## Task description
In the listing below, locate the line that contains "Calculations on C2H6N4Se2" and the line that contains "With PBEsol, we obtain for Ba2CdS3". Restate word for word those two lines and every line between them, and nothing else.

## Exercise material
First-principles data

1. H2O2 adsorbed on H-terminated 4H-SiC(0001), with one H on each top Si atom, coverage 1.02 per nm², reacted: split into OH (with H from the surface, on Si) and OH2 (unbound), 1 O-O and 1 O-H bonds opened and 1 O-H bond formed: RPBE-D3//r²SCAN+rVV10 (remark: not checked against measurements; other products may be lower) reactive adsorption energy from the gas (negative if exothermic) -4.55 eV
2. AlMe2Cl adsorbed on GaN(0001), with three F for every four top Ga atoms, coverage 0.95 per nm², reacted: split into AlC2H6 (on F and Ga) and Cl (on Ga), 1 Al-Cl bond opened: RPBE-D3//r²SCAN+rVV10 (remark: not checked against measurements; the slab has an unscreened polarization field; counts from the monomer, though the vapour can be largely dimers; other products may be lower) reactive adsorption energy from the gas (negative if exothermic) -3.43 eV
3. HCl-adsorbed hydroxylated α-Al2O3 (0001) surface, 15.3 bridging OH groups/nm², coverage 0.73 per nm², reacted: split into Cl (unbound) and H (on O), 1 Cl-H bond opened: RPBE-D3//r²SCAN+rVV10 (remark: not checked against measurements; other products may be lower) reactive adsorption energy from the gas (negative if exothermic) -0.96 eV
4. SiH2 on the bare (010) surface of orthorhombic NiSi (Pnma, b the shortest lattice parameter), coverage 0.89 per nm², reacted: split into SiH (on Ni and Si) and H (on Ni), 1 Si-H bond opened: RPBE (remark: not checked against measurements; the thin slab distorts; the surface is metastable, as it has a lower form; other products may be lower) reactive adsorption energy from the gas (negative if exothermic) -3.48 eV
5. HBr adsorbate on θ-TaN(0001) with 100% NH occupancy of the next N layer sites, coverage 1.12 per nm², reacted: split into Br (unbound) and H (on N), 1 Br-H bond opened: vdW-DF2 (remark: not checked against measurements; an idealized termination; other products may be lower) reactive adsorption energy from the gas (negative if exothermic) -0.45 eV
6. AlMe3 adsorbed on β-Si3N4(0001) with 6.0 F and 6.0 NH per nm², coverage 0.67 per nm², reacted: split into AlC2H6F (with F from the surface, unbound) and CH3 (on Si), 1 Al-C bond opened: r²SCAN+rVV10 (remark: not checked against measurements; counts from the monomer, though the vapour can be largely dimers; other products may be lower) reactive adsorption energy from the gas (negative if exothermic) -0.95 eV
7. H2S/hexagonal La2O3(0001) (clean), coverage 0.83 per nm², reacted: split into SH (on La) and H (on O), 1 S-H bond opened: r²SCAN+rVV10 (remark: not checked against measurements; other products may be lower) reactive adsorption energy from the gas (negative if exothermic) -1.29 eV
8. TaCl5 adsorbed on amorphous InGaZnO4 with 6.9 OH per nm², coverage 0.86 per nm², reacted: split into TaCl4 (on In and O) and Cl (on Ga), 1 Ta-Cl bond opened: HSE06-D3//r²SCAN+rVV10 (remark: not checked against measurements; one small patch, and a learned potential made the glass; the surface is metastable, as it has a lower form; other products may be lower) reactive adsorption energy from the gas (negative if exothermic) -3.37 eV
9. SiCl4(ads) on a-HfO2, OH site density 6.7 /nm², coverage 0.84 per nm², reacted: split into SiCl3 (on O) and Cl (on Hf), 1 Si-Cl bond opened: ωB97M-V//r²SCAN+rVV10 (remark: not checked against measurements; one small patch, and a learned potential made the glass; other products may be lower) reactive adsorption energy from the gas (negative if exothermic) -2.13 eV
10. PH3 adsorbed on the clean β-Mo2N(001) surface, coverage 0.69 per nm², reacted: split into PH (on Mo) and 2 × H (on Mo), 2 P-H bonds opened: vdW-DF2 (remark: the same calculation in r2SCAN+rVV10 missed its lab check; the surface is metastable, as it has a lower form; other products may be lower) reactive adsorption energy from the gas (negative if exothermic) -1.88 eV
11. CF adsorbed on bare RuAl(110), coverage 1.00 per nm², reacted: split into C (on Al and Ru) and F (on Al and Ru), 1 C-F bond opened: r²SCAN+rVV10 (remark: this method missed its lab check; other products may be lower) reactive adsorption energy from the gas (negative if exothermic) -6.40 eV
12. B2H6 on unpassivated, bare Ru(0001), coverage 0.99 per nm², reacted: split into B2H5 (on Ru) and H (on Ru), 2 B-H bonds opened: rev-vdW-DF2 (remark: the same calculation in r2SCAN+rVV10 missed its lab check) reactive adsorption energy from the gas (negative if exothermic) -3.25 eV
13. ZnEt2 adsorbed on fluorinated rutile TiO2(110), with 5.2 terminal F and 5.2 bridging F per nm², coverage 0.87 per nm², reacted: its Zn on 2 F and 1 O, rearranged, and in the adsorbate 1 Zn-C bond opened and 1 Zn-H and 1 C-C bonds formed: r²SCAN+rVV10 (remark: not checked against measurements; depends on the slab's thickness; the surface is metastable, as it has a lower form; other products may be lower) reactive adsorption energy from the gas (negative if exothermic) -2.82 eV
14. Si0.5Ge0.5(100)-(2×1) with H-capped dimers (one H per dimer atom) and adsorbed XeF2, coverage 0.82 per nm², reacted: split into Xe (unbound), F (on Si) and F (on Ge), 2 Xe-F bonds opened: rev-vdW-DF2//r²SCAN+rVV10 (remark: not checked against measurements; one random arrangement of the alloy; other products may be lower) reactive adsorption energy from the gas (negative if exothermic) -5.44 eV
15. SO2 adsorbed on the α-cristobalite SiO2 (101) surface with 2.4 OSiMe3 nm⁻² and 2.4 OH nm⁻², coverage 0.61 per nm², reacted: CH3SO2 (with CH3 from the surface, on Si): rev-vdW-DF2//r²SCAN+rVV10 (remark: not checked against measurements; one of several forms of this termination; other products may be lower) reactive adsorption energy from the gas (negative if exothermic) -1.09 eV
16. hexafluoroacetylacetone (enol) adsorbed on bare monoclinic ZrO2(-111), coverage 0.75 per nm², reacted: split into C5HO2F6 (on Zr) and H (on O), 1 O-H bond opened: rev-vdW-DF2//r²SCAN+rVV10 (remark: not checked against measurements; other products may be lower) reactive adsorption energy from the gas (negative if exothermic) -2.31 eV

--

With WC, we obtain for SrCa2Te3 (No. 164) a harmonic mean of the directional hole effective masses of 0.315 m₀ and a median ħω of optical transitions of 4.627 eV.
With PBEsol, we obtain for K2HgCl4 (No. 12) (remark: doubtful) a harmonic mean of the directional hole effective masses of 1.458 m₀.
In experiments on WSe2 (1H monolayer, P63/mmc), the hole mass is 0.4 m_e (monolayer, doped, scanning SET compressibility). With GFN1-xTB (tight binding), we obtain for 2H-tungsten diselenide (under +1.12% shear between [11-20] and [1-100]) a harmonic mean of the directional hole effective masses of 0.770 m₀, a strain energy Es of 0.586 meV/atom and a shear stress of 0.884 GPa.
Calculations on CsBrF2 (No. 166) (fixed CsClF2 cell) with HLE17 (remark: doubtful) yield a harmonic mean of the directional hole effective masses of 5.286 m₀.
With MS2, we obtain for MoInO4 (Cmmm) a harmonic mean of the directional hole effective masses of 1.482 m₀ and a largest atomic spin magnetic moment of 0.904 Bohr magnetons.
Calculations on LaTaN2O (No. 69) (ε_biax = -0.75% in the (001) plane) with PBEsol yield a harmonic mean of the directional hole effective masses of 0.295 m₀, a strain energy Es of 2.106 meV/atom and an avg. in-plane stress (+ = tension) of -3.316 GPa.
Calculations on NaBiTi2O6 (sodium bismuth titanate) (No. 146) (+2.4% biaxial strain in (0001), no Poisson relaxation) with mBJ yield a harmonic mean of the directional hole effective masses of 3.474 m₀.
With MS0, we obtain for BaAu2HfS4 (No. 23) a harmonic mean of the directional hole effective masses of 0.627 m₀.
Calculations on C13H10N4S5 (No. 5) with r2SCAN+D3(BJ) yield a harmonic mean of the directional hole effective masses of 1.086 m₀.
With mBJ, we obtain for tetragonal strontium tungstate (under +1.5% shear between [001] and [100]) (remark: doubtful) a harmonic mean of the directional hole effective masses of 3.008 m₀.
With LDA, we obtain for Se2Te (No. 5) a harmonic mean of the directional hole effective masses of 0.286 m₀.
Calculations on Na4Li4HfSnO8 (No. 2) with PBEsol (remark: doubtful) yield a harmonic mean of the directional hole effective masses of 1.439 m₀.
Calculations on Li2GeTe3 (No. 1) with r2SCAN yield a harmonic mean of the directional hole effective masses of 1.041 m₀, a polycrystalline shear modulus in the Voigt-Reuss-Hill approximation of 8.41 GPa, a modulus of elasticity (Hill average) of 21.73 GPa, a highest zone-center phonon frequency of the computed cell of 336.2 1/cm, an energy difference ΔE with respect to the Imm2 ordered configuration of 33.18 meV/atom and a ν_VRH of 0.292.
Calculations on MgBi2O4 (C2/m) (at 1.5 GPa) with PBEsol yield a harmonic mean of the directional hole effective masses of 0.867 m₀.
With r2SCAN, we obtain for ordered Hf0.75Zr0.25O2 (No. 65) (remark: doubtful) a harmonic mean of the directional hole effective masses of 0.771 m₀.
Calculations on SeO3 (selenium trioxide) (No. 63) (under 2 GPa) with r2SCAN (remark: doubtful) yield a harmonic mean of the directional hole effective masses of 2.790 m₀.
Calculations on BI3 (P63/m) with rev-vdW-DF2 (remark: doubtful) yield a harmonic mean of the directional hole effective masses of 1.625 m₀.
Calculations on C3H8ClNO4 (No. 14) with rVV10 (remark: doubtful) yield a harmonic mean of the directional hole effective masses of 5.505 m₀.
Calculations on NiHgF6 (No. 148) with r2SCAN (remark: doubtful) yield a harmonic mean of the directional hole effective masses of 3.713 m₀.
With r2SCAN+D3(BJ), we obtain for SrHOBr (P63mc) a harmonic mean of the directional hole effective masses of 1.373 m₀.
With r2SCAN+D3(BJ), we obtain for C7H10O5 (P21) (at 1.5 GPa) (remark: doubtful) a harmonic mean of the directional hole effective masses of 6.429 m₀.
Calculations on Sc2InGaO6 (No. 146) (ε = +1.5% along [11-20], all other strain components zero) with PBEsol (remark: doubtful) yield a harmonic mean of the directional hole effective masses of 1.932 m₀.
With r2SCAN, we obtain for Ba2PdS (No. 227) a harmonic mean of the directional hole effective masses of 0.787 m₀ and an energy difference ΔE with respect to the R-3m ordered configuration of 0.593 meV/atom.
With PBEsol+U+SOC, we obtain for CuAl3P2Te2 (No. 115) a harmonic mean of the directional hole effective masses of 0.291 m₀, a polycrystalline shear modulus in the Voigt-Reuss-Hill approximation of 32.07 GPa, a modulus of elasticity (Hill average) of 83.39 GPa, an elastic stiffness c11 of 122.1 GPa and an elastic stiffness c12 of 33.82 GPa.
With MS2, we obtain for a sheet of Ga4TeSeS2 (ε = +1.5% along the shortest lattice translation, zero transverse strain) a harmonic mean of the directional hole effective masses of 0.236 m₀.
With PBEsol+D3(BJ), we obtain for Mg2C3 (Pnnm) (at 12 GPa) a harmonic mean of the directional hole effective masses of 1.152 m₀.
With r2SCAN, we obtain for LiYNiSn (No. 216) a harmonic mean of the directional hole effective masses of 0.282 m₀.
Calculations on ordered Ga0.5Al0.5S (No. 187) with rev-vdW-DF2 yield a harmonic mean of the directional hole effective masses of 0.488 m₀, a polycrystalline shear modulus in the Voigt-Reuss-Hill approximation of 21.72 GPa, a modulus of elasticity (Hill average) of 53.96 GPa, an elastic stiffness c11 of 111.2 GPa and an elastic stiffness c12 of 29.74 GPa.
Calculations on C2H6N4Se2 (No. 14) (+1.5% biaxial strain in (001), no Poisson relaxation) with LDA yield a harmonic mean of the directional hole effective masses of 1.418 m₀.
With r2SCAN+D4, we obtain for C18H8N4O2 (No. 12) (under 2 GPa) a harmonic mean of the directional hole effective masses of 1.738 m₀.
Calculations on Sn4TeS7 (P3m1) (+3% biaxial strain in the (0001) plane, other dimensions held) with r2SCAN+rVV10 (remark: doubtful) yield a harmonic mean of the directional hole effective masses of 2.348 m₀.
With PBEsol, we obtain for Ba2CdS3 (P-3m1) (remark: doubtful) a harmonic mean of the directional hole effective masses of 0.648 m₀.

## Worked solution
Calculations on C2H6N4Se2 (No. 14) (+1.5% biaxial strain in (001), no Poisson relaxation) with LDA yield a harmonic mean of the directional hole effective masses of 1.418 m₀.
With r2SCAN+D4, we obtain for C18H8N4O2 (No. 12) (under 2 GPa) a harmonic mean of the directional hole effective masses of 1.738 m₀.
Calculations on Sn4TeS7 (P3m1) (+3% biaxial strain in the (0001) plane, other dimensions held) with r2SCAN+rVV10 (remark: doubtful) yield a harmonic mean of the directional hole effective masses of 2.348 m₀.
With PBEsol, we obtain for Ba2CdS3 (P-3m1) (remark: doubtful) a harmonic mean of the directional hole effective masses of 0.648 m₀.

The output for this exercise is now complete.